Izetbegovic is the son of Bosnian Muslim wartime leader Alija Izetbegovic. Following the Oct. 3 general elections, he replaced hardliner Haris Silajdzic, who had dominated the Bosnian Muslim political scene since the end of the 1992-1995 war, in the presidency.

The presidency’s outgoing Croat and Serb members–Zeljko Komsic and Nebojsa Radmanovic–were re-elected.

The new members of Bosnia's collective presidency, Bakir Izetbegovic (L), Zeljko Komsic (C) and Nebojsa Radmanovic attend the inauguration ceremony of the new presidency in Sarajevo

“Now we have to focus on work and future. We have to take over our political responsibility,” said Radmanovic, who will be the first to hold the presidency’s rotating chair.

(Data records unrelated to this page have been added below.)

Estimated by a model fitted to DFT

Formula	Space group	System	Functional	Remark	Result
sapphire (Al2O3)	-	As on Al's site next to Nb on Al's site	ML-HSE06	shallow levels aren't counted	+2/+1 level, VBM-referenced 3.76 eV
α-quartz GeO2	P3121	F on O's site next to Sr on Ge's site	ML-predicted HSE06	shallow levels aren't counted	+2/+1 level, VBM-referenced 0.53 eV
Si	Fd-3m	migration of interstitial Ag, diamond-cubic, charge +2	estimated HSE06	-	migration barrier 0.67 eV
zinc-blende AlAs	-	complex of In substituting for Al and a Na interstitial	ML-HSE06	-	fixed-charge binding energy for In_Al(0) + Na_i(+1) → In_Al–Na_i(+1) 0.09 eV
wurtzite AlN	P63mc	Se in place of one N atom next to an extra, interstitial Cr atom	ML-estimated HSE06	shallow levels aren't counted	+2/+1 level relative to the VBM 3.07 eV
4H-SiC	-	gallium on the carbon site beside beryllium replacing a silicon atom	surrogate HSE06	-	charge-conserving binding energy for Be_Si(-1) + Ga_C(0) → Be_Si–Ga_C(-1) 2.12 eV
monoclinic HfO2	-	substitutional Li on the Hf site immediately neighbouring the W_Hf substitutional defect	estimated HSE06	shallow levels aren't counted	E(+1/-1) − E_VBM 1.23 eV
diamond	-	Al at a C site next to a Cl atom at an interstitial site	ML-predicted HSE06	shallow levels aren't counted	thermodynamic charge transition level (0/-1) from the valence band 4.22 eV
W	-	Ge on the W site paired with a W vacancy, bcc	ML-r2SCAN	-	diffusion barrier 2.19 eV
MgO	Fm-3m	As_O–V_O pair, q = -1, rock-salt	ML-HSE06	-	migration barrier 4.84 eV
monoclinic ZrO2	-	nearest-neighbor pair of silicon at a zirconium site and sulfur at an oxygen site	ML-estimated HSE06	shallow levels aren't counted	transition level below conduction band (0/-2) 0.03 eV
zinc-blende GaAs	F-43m	Y on Ga's site next to a vacancy of Ga	ML-HSE06	-	complex binding energy, Y_Ga(0) + v_Ga(-1) → Y_Ga–v_Ga(-1) 0.41 eV
cubic Y2O3	Ia-3	nearest-neighbor pair of Ta in place of one Y atom and a Si_Y substitution	estimated HSE06	-	fixed-charge binding energy (q = +1) 1 eV
hexagonal La2O3	P-3m1	Hf atom occupying a La site next to Hf on the La site	ML-HSE06	shallow levels aren't counted	thermodynamic charge transition level (+2/0) from the valence band 4.78 eV
α-GaN	-	As on N's site next to Y on Ga's site	surrogate HSE06	shallow levels aren't counted	ε(+4/+2) referenced to the valence band edge 0.02 eV
zinc-blende InP	F-43m	1NN complex of F occupying one P site with substitutional Sc on the In site	ML-HSE06	-	binding energy associated with F_P(0) + Sc_In(0) → F_P–Sc_In(0) 0.53 eV
bixbyite In2O3	-	Ca_In-N_O complex	ML-estimated HSE06	shallow levels aren't counted	+4/+3 level, VBM-referenced 0.89 eV
hafnon (HfSiO4)	-	nearest-neighbor pair of chlorine at an oxygen site and arsenic on the oxygen site	estimated HSE06	-	pair binding energy at total charge +4 -0.33 eV
zincite (ZnO)	-	P on the Zn sublattice and a single Zn interstitial on neighbouring sites	ML-predicted HSE06	shallow levels aren't counted	+5/+3 thermodynamic level (from VBM) 0.84 eV
Hf0.5Zr0.5O2 in hafnia's polar orthorhombic form, with Hf and Zr in alternate (001) planes	-	Se on O's site next to Y on Hf's site	ML-HSE06	-	binding energy for Se_O(+6) + Y_Hf(-1) → Se_O–Y_Hf(+5) 1.23 eV
zinc-blende ZnS	-	nearest-neighbour pair of interstitial S and substitutional La on the Zn site	ML-estimated HSE06	shallow levels aren't counted	transition level above valence band (+2/+1) 0.06 eV
alpha-quartz SiO2	P3221	nearest-neighbor pair of substitutional Hf on the Si sublattice and substitutional Ca on the Si sublattice	ML-predicted HSE06	-	binding energy (positive if they attract) (Ca_Si(+2) + Hf_Si(0) → Ca_Si–Hf_Si(+2)) 0.65 eV
SiGe, ordered as zinc blende (the real alloy is random)	-	Al on the Ge sublattice immediately neighbouring substitutional B on the Ge site	surrogate HSE06	-	binding energy with pair and constituents neutral -0.27 eV
2H-WSe2	-	Sr at a site normally held by W in the first coordination shell of H at an interstitial site	ML-predicted HSE06	-	complex binding energy for total charge 0 0.98 eV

Surrogate-model predictions

Cu2O in Pn-3m, As on O's site next to interstitial Mn / ML-HSE06 (remark: shallow levels aren't counted) / (+1/+2) defect level above the top of the valence band 0.17 eV
HfO2 in #29, C_Hf–P_Hf pair / ML-predicted HSE06 / binding energy for neutral pair from neutral constituents (energy released on pairing) 1.41 eV
monoclinic ZrO2, Y_Zr–O_i pair / ML-HSE06 (remark: shallow levels aren't counted) / (−3/−1) defect level above the top of the valence band 2.65 eV
ordered Hf0.5Zr0.5O2 in #7, Mn_Zr–W_Hf pair, atomically ordered alloy / ML-estimated HSE06 / binding energy for Mn_Zr′′′ + W_Hf′ → (Mn_Zr–W_Hf)′′′′ (energy released on pairing) -0.07 eV
zinc-blende InP in F-43m, Hf on In's site next to Mo on In's site / surrogate HSE06 (remark: shallow levels aren't counted) / (+1/+2) defect level above the top of the valence band 0.84 eV
α-quartz GeO2 in P3121, Al on Ge's site next to Mg on Ge's site / surrogate HSE06 (remark: shallow levels aren't counted) / (−3/−2) defect level above the top of the valence band 4.3 eV
Si-I, Bi_Si–Fe_i pair / estimated HSE06 / binding energy for n-type limit, EF = Ec (energy released on pairing) 0.09 eV
rutile TiO2, Ca_Ti–Cu_Ti pair / ML-HSE06 / binding energy for Ca_Ti′′ + Cu_Ti′′ → (Ca_Ti–Cu_Ti)′′′′ (energy released on pairing) -0.07 eV
corundum (Al2O3), Re_Al–Cu_i pair / ML-estimated HSE06 / binding energy for Re_Al′′ + Cu_i′ → (Re_Al–Cu_i)′′′ (energy released on pairing) 1.25 eV
sinoite (Si2N2O), F_O–S_N pair / ML-estimated HSE06 / binding energy for p-type limit, EF = Ev (energy released on pairing) -0.48 eV
low quartz (SiO2), Va_O–Na_i pair / ML-predicted HSE06 / binding energy for p-type limit, EF = Ev (energy released on pairing) -1.63 eV
hexagonal La2O3 in #164, diffusion of the Se_O-Va_O complex, neutral / ML-HSE06 / migration barrier 3.02 eV
alpha-BeO, Li_Be–Fe_i pair / ML-predicted HSE06 / binding energy for Li_Be′ + Fe_i^× → (Li_Be–Fe_i)′ (energy released on pairing) 0.4 eV
4H-SiC, Mg_C–Si_C pair / ML-predicted HSE06 (remark: shallow levels aren't counted) / (0/+1) defect level above the top of the valence band 1.11 eV
wurtzite GaN in P63mc, vacancy of Ga next to interstitial N / estimated HSE06 / binding energy for Va_Ga′′ + N_i^× → (Va_Ga–N_i)′′ (energy released on pairing) 3.19 eV
InGaZnO4 in #10, Si_In–Va_Zn pair, atomically ordered alloy / ML-HSE06 (remark: shallow levels aren't counted) / (−1/+2) defect level above the top of the valence band 0.96 eV
wurtzite AlN, Se_N–N_i pair / estimated HSE06 / binding energy for Se_N^• + N_i′ → (Se_N–N_i)^× (energy released on pairing) 0.97 eV
C in Fd-3m, Ge on C's site next to interstitial Cl / surrogate HSE06 / binding energy for Ge_C^× + Cl_i′ → (Ge_C–Cl_i)′ (energy released on pairing) 0.51 eV
rhombohedral LaAlO3 in R-3c, Ga on La's site next to Ni on La's site / ML-predicted HSE06 (remark: shallow levels aren't counted) / (−3/−2) defect level above the top of the valence band 4.59 eV
wurtzite ZnO, Na_Zn–Na_Zn pair / surrogate HSE06 / binding energy for Na_Zn′ + Na_Zn′ + h⁺ → (Na_Zn–Na_Zn)′ (energy released on pairing) -0.07 eV
2H-WSe2, Cu_W–O_i pair / ML-HSE06 / binding energy for Cu_W′ + O_i^× → (Cu_W–O_i)′ (energy released on pairing) 0.51 eV
2H-MoS2 in #194, Cl_i–H_i pair / ML-HSE06 (remark: shallow levels aren't counted) / (0/+2) defect level above the top of the valence band 0.27 eV
cubic In2O3, Mo_In–Cu_i pair / surrogate HSE06 / binding energy for Mo_In^••• + Cu_i^•• → (Mo_In–Cu_i)^••••• (energy released on pairing) -1.93 eV
beta-Ga2O3, P_Ga–S_O pair / ML-estimated HSE06 / binding energy for neutral pair from neutral constituents (energy released on pairing) 0.33 eV
SiGe in F-43m, Mn migration by the interstitial mechanism, ordered zinc-blende, charge +2 / surrogate HSE06 / migration barrier 0.76 eV
HfSiO4 in I41/amd, F on O's site next to Se on O's site / ML-predicted HSE06 (remark: shallow levels aren't counted) / (−1/+1) defect level above the top of the valence band 5.31 eV
zinc-blende GaAs in #216, F_i–Mn_i pair / ML-HSE06 / binding energy for p-type limit, EF = Ev (energy released on pairing) 0.5 eV
zinc-blende GaP in #216, Va_Ga–Co_i pair / ML-predicted HSE06 / binding energy for p-type limit, EF = Ev (energy released on pairing) 0.87 eV
h-BN in P63/mmc, As on B's site next to S on N's site / ML-HSE06 / binding energy for As_B^× + S_N′ → (As_B–S_N)′ (energy released on pairing) 3.38 eV
rhombohedral YOF in #166, Ti hopping between interstitial positions, +3 charge state / ML-predicted r²SCAN / migration barrier 2.2 eV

The members of the presidency rotate as chairman every eight months.

Radmanovic stressed that Bosnia’s integration into the European Union would be his priority. But he called on the international community to leave it up to local leaders to search for compromises.

“It is necessary to renew a democratic dialogue and trust…We all have to show political patience since in Bosnia-Herzegovina nothing can be done in haste and at the expense of the others,” he said.

“It is only together that we can make from Bosnia better and successful” country, Komsic said.

Results of the October vote showed that moderates dominate in Bosnia’s Muslim community.

However, in the Serb-run half of Bosnia, nationalist leader Milorad Dodik, who strongly opposes any strengthening of the country’s weak central government as sought by Brussels and Washington, remained in power.

Since the 1992-1995 war Bosnia consists of two semi-independent entities–the Muslim-Croat Federation and the Serb-run Republika Srpska.

Each entity has its own government while they share joint institutions, including the tripartite presidency.

Immediately after October elections, EU called on Bosnian political leaders to make “tough compromises” in order to build “functional” institutions, capable of implementing reforms needed to join the 27-nation bloc.

A series of earlier reforms allowed Bosnia to unify its armed forces, customs services and fiscal system.

But ethnic differences mainly between Muslims and Serbs have blocked efforts to boost other central institutions.

The war between Bosnia’s Croats, Muslims and Serbs claimed some 100,000 lives.